• _TEXT PROVIDED_:
Gold is money and nothing else.
Heavy duty, man. Nice job. You agree with Chanos that China is in a bubble that is designed to burst. I would say the most telling evidence that they anticipate the bubble bursting in a 12-18 month time frame is the fact that the oligarchs finally caved and just gave big investors the right to trade on margin and to utilize alternative strategies, such as shorting. They are going to bet against themselves to hedge the crash and concentrate wealth for the aftermath.
I've lived in China for years, there isn't anyone in this place who knows what's going on or knows what the government is doing, least of all the government. One high ranking official said recently that when he wanted to get some idea of the domestic situation, he had to leave the country to find out. Every bureaucracy is islolated from the next, as are the vertical levels within agencies. To understand China is to understand undirected, perpetual chaos that that is held together through illusion, but for how long?
What's this talking point going around now about "balancing or re-balancing" the global economy?
The global economy has never been "balanced." If it had been or was, there would be no money being made anywhere.
Wealth is created because of imbalances - demands vs. supplies.
This article deserves a read, if nothing else it provokes some thinking about the impact China and the world has on each other. When it comes to China, this phrase is always useful: "It is less than what you hope, but more than what you expect." No one actually has the full picture, and most are "guesstimating" if at all. The proverbial blind men describing the elephant comes to mind.
The article paints China in a stage of homogeneous development, hence if the bust occurred - which is likely - the whole of China is deeply impacted like the developed nations (aka the West and Japan). However, as shown in the US, the current financial crisis is impacting different regions differently. Similarly, it will also be the same for China. After all, the developed eastern provinces has about 400 million people as compared to about 900 million inland, so an impact on them (who are more vocal) would reduce them to the level of their inland compatriots. The Chinese would either adapt or for those with means, emigrate abroad. This brings another consideration that those who wish doom for China rarely consider, imagine one-tenth of the 400 million coming over to the developed world.
The best thing to happen is for China to slowly cool down their heating economy, incrementally adjust their FX and consumption patterns. Sudden dislocations, as proven in history, tend to make people do irrational things and the last thing that the world needs is for the hardliner faction to take power.
As for the assertion that gold is useless, reading this makes one's head spin. Gold, as a metal, can be fashioned into anything that other metals perform. In fact, it would be superior in its malleablity, corrosion-resistance and conductivity to almost all metals. However, due to its rarity, our predecessors naturally kept it apart from everyday use. Hence, it was elevated to use as jewelry. It always amuses and saddens me that people nowadays confuse between the aim (precious metal gold) and the use (jewelry), thinking that it is because gold is useless that is why it is used as jewelry.
Perhaps this thinking is emblematic of today's times with the 3 witches in Shakespeare's Macbeth saying it best: "When fair is foul, and foul is fair."

• _YOUR ASSIGNMENT_:
Use the comments on China and gold to answer these questions briefly.
1. What did the oligarchs give big investors the right to do?
2. About how many people are in the developed eastern provinces, and about how many are inland?
3. In which three properties is gold said to be superior to almost all metals?

• _EXERCISE DATA_:

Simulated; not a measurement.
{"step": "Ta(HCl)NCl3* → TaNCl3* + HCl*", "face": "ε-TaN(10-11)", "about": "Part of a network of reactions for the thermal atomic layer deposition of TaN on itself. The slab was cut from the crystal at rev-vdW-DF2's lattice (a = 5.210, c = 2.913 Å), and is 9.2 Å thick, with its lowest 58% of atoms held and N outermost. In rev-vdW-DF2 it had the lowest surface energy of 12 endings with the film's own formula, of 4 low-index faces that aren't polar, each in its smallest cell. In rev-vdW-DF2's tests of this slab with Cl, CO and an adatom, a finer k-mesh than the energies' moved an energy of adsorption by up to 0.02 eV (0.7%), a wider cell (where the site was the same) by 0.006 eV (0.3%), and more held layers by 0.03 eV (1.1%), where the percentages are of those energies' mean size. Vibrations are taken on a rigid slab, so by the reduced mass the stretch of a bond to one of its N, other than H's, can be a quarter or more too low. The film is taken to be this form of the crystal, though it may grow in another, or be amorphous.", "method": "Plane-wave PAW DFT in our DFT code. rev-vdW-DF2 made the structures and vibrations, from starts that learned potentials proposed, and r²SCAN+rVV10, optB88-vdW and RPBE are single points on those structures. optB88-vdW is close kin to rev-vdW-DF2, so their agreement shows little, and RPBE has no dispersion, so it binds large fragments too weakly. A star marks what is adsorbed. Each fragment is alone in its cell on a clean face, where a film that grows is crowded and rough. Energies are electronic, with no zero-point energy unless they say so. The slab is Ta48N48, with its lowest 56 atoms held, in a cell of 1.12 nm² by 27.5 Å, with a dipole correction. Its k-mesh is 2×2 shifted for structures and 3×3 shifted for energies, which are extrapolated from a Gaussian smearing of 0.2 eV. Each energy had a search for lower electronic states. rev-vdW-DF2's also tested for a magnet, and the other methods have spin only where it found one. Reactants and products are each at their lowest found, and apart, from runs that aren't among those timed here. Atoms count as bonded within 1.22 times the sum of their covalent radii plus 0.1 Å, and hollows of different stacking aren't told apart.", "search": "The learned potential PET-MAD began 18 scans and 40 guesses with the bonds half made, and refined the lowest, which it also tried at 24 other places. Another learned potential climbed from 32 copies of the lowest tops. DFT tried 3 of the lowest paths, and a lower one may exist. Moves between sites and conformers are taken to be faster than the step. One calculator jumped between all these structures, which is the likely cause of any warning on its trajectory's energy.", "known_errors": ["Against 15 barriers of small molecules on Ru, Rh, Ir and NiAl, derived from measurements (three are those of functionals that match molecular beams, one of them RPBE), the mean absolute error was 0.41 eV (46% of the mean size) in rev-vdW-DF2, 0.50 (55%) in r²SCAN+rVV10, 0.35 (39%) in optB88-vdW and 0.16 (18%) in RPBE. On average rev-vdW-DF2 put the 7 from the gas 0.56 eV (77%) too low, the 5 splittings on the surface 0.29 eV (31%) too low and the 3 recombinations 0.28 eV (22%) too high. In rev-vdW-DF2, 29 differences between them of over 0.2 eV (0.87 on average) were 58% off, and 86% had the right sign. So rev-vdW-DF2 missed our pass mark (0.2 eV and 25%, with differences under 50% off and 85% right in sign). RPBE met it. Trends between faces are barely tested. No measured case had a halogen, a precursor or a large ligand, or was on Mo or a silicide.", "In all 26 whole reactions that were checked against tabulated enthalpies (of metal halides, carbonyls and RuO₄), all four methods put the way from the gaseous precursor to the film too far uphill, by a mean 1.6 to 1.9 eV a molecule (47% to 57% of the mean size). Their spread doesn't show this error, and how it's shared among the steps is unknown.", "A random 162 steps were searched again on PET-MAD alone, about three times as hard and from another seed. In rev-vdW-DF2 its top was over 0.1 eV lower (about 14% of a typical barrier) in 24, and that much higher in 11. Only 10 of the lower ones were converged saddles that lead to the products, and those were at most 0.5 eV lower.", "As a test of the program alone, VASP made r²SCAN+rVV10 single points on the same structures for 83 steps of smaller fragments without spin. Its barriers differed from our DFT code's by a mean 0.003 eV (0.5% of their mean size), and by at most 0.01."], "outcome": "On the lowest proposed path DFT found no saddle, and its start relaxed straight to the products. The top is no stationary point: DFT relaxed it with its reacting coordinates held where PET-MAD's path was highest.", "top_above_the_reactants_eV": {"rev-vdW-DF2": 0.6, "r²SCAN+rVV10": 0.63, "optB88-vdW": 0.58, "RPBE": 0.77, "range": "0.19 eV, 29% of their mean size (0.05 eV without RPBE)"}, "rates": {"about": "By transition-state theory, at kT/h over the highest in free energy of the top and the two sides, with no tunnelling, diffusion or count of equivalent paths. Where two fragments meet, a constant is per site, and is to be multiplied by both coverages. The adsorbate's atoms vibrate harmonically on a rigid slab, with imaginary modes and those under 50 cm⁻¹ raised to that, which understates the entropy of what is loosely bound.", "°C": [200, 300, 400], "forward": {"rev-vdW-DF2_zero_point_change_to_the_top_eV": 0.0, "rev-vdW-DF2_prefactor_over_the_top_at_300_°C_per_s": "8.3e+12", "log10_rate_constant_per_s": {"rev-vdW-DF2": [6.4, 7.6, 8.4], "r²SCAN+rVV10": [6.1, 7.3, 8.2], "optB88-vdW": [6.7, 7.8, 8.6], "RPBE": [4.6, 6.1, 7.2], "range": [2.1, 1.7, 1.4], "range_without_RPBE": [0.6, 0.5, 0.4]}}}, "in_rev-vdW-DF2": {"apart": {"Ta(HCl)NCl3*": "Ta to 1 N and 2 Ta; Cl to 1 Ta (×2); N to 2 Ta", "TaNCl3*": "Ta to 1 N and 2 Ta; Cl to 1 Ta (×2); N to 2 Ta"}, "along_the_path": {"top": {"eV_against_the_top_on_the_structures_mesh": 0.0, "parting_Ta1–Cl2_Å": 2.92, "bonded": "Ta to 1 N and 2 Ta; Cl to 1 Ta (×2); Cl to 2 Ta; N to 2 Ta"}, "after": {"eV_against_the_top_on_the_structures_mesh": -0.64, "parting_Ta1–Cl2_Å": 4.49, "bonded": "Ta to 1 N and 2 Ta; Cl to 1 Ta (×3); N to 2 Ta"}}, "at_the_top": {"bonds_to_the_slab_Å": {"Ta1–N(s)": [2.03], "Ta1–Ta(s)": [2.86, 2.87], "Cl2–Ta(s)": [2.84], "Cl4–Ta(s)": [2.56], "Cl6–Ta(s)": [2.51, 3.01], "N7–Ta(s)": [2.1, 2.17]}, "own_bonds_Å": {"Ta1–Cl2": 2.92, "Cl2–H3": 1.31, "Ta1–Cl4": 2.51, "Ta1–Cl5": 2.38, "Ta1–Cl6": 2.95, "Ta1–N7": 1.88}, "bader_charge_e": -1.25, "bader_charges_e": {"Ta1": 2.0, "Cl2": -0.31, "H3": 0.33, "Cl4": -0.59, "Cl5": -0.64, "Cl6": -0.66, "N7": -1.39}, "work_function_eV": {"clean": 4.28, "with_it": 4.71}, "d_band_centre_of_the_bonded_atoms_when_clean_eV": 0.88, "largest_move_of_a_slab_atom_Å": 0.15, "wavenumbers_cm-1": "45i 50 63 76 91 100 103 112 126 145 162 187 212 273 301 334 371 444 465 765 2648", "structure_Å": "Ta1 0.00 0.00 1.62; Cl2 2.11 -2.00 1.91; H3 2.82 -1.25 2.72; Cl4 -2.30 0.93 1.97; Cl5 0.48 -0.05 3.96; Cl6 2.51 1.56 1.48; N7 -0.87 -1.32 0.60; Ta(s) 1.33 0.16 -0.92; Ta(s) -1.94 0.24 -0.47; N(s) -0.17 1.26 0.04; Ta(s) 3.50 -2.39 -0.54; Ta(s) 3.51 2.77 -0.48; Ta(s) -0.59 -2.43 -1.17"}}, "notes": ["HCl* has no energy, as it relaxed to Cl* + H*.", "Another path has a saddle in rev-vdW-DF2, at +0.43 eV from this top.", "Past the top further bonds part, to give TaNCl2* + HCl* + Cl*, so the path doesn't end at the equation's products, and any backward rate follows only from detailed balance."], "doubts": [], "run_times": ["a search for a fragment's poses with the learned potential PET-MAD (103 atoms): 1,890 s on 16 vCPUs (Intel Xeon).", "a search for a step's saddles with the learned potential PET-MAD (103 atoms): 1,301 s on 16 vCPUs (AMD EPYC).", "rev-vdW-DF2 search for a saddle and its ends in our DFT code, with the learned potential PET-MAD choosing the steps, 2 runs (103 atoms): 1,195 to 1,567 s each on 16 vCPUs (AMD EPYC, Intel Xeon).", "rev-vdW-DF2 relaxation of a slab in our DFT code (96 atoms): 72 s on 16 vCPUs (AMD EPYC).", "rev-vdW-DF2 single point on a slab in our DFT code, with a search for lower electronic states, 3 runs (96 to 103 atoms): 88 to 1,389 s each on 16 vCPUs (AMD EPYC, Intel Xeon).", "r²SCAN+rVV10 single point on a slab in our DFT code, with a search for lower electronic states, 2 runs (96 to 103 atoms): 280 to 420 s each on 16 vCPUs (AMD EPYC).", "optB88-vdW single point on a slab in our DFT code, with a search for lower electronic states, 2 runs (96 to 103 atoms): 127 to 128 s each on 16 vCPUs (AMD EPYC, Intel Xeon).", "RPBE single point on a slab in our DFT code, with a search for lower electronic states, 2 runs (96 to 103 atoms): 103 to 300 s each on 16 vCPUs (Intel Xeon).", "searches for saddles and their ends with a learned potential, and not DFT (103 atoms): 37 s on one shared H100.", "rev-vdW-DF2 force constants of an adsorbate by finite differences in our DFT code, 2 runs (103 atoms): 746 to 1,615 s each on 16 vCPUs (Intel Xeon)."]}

• _ANSWER SECTION_:
1. To trade on margin and to utilize alternative strategies, such as shorting.
2. About 400 million in the developed eastern provinces and about 900 million inland.
3. Malleability, corrosion-resistance and conductivity.